== Your goal ==
A line below contains "Q: What does r²SCAN+rVV10 give for AuYS2", and a later one contains "Q: What does r²SCAN+rVV10 give for Mo6BaTe3S3". Repeat both, with every line between them, exactly.

== Stored items ==
= Beginning of Section =
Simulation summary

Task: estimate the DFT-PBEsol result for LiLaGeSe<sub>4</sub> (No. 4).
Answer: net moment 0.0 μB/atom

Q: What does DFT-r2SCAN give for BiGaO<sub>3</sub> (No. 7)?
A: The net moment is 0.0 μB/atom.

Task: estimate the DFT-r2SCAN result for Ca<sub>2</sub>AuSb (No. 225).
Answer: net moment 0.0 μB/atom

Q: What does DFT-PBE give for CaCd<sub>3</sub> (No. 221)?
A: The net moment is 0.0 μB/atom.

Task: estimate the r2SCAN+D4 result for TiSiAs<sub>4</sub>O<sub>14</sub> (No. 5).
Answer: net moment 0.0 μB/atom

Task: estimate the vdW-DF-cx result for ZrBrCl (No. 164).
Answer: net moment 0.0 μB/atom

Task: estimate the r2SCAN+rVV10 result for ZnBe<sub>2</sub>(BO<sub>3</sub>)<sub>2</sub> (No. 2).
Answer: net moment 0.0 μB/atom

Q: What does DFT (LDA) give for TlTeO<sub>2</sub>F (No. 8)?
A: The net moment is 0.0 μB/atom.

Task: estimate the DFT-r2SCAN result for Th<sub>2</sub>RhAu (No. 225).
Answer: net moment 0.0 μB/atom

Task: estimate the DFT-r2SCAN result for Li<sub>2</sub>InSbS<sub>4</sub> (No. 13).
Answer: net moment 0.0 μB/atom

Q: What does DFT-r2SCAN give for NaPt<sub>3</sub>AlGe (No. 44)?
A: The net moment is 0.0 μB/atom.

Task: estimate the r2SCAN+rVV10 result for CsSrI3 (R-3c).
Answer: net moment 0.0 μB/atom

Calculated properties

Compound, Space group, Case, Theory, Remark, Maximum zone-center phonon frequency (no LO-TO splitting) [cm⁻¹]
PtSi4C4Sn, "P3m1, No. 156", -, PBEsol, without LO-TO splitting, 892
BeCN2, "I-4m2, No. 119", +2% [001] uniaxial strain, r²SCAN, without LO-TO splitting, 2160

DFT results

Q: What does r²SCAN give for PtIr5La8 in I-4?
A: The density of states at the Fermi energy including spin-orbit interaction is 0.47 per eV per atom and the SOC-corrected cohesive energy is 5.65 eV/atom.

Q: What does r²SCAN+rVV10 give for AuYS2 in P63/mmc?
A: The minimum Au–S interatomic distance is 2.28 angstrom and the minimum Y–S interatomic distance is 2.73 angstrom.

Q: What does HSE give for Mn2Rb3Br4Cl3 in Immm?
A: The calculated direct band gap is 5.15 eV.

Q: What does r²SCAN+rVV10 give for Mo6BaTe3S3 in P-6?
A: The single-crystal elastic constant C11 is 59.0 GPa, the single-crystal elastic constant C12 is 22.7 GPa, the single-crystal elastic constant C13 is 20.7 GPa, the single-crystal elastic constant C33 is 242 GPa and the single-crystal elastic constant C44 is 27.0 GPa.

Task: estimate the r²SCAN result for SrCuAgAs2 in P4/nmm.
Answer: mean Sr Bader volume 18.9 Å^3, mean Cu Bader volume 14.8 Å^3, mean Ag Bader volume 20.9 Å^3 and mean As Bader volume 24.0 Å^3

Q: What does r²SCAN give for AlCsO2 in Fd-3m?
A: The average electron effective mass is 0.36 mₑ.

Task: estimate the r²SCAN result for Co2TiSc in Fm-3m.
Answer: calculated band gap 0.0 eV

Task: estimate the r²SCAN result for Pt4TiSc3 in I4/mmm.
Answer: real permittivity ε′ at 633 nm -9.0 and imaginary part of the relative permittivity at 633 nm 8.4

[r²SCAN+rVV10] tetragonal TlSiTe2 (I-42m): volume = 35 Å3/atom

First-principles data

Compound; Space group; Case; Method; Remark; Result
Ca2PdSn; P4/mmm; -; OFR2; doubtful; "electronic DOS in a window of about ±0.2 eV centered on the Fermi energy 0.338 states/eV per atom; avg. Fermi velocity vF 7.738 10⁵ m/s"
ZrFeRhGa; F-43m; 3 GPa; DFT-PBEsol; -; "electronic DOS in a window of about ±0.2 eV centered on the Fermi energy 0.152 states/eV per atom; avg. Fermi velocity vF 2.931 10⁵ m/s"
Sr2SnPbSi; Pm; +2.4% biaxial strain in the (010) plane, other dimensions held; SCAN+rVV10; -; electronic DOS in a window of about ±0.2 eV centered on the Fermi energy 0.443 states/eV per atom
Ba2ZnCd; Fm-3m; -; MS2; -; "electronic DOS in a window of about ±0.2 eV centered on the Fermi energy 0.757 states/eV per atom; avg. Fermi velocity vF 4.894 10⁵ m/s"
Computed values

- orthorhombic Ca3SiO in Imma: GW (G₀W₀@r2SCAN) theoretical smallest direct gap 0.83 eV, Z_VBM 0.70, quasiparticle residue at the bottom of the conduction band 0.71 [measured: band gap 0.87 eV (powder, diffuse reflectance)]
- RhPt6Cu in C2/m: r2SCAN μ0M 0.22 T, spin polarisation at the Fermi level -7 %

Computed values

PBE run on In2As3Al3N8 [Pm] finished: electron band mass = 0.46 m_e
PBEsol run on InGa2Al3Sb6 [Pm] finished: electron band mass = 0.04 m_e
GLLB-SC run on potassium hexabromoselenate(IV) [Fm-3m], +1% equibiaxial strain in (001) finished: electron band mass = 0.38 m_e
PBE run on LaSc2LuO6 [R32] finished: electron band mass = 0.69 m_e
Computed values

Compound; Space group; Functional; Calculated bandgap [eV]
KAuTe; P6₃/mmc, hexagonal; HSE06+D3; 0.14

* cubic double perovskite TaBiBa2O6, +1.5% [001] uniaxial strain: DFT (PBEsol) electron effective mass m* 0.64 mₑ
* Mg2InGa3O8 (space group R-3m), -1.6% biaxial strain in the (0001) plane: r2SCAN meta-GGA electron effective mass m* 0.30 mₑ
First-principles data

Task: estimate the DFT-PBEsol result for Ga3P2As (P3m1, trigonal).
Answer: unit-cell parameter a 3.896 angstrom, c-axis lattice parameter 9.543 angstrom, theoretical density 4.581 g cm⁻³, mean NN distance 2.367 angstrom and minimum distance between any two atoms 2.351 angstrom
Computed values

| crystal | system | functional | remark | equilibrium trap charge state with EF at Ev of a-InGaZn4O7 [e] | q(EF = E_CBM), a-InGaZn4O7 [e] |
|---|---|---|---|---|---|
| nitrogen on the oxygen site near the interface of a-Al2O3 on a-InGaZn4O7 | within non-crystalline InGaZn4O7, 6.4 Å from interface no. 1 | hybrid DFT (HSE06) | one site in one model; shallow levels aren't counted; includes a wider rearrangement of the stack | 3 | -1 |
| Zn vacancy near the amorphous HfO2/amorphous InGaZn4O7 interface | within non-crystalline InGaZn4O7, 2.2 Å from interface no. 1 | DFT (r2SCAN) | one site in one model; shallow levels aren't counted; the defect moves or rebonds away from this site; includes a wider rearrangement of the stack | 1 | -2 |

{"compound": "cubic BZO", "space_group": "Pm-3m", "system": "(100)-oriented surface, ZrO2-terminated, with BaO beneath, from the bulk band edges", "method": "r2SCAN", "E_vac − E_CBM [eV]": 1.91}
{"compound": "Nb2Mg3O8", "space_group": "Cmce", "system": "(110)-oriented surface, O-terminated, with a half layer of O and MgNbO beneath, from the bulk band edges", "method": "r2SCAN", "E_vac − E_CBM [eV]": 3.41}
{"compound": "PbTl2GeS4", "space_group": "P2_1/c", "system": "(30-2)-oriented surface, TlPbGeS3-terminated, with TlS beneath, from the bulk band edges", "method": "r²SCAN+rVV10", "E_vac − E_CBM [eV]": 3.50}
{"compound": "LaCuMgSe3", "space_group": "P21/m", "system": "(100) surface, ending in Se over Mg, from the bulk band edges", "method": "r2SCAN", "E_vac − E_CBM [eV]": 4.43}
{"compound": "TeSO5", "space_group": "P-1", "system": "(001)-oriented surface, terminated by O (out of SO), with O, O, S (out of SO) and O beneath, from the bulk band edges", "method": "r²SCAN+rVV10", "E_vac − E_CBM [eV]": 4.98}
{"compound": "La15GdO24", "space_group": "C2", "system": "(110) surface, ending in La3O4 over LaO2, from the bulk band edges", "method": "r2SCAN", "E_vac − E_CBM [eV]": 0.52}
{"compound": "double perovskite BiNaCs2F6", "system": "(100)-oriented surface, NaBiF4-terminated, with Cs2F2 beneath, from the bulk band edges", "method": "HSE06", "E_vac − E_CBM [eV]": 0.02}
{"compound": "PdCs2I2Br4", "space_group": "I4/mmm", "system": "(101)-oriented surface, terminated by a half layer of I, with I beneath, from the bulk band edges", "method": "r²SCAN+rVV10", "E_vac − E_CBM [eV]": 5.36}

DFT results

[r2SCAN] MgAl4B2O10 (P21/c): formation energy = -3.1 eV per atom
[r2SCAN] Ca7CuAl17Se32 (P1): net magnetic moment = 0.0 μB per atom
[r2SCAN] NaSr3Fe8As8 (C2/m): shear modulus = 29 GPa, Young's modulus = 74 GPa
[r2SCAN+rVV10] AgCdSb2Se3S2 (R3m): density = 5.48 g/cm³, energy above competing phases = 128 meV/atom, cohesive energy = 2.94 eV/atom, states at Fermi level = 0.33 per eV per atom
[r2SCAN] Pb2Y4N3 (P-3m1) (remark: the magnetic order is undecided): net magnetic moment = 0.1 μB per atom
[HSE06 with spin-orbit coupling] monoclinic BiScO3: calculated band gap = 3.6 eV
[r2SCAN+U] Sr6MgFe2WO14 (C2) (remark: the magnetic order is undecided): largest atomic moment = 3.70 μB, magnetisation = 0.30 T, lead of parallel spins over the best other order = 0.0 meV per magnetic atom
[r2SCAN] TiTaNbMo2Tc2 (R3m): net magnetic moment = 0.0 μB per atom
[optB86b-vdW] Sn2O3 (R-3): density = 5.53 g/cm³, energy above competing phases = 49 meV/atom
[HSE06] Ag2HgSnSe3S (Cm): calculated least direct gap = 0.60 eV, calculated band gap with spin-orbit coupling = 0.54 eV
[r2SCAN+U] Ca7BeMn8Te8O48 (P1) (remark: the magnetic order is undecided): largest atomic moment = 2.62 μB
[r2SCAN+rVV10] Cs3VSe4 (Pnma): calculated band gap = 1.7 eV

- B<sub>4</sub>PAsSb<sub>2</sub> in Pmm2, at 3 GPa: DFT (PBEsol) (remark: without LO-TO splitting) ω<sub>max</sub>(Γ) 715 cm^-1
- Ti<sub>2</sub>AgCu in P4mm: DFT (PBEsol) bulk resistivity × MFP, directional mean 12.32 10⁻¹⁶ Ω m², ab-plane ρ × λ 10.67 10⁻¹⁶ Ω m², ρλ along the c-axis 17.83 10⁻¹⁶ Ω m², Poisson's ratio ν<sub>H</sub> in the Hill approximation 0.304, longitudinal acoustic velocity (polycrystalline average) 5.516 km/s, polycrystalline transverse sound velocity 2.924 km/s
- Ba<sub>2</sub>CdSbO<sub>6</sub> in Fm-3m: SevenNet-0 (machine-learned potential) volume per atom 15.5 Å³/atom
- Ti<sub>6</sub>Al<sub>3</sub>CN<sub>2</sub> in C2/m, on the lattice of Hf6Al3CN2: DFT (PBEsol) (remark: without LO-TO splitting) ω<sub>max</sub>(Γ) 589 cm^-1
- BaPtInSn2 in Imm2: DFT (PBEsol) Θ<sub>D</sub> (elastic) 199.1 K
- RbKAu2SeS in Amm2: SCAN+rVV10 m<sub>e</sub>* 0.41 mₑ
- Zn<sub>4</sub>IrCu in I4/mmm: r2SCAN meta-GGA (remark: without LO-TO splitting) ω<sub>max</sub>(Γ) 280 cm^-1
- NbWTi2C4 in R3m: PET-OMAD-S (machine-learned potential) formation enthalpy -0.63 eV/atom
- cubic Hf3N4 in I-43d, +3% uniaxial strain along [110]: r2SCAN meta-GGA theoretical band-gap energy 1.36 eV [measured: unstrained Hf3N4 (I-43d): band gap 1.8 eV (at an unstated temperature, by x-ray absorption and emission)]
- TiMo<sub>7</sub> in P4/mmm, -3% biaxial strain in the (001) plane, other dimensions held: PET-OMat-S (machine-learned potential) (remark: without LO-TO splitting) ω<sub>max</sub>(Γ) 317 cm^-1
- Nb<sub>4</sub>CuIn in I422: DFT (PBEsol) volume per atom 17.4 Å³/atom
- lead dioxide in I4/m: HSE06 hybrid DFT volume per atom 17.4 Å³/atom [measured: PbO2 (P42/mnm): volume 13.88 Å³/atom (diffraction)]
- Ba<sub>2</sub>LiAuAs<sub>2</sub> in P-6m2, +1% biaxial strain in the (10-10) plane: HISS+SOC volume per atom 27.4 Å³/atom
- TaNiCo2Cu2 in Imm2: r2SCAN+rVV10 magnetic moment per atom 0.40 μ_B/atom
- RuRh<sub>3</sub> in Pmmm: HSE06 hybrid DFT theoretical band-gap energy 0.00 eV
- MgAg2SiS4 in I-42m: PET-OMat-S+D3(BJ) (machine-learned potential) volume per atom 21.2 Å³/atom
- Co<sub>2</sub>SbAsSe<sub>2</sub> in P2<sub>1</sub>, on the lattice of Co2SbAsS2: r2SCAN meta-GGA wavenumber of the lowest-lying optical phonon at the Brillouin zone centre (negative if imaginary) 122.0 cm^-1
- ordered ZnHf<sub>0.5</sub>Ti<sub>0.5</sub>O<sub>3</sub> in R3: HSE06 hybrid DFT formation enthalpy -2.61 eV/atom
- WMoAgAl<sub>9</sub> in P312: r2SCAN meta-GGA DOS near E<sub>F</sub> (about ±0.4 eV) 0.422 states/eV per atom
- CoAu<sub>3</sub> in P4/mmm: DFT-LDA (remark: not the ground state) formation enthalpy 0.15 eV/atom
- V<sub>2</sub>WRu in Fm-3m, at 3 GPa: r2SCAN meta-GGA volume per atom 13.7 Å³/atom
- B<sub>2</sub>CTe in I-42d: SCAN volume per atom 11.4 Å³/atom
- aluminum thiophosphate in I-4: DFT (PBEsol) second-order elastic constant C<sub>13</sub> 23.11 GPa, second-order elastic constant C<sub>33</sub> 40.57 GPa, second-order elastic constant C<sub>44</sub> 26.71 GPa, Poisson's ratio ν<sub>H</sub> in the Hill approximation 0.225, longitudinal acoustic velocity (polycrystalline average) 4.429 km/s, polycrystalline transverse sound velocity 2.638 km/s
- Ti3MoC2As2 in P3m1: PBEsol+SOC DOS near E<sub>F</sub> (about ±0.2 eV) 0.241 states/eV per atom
= End of Section =
== Solution to this task ==
Q: What does r²SCAN+rVV10 give for AuYS2 in P63/mmc?
A: The minimum Au–S interatomic distance is 2.28 angstrom and the minimum Y–S interatomic distance is 2.73 angstrom.

Q: What does HSE give for Mn2Rb3Br4Cl3 in Immm?
A: The calculated direct band gap is 5.15 eV.

Q: What does r²SCAN+rVV10 give for Mo6BaTe3S3 in P-6?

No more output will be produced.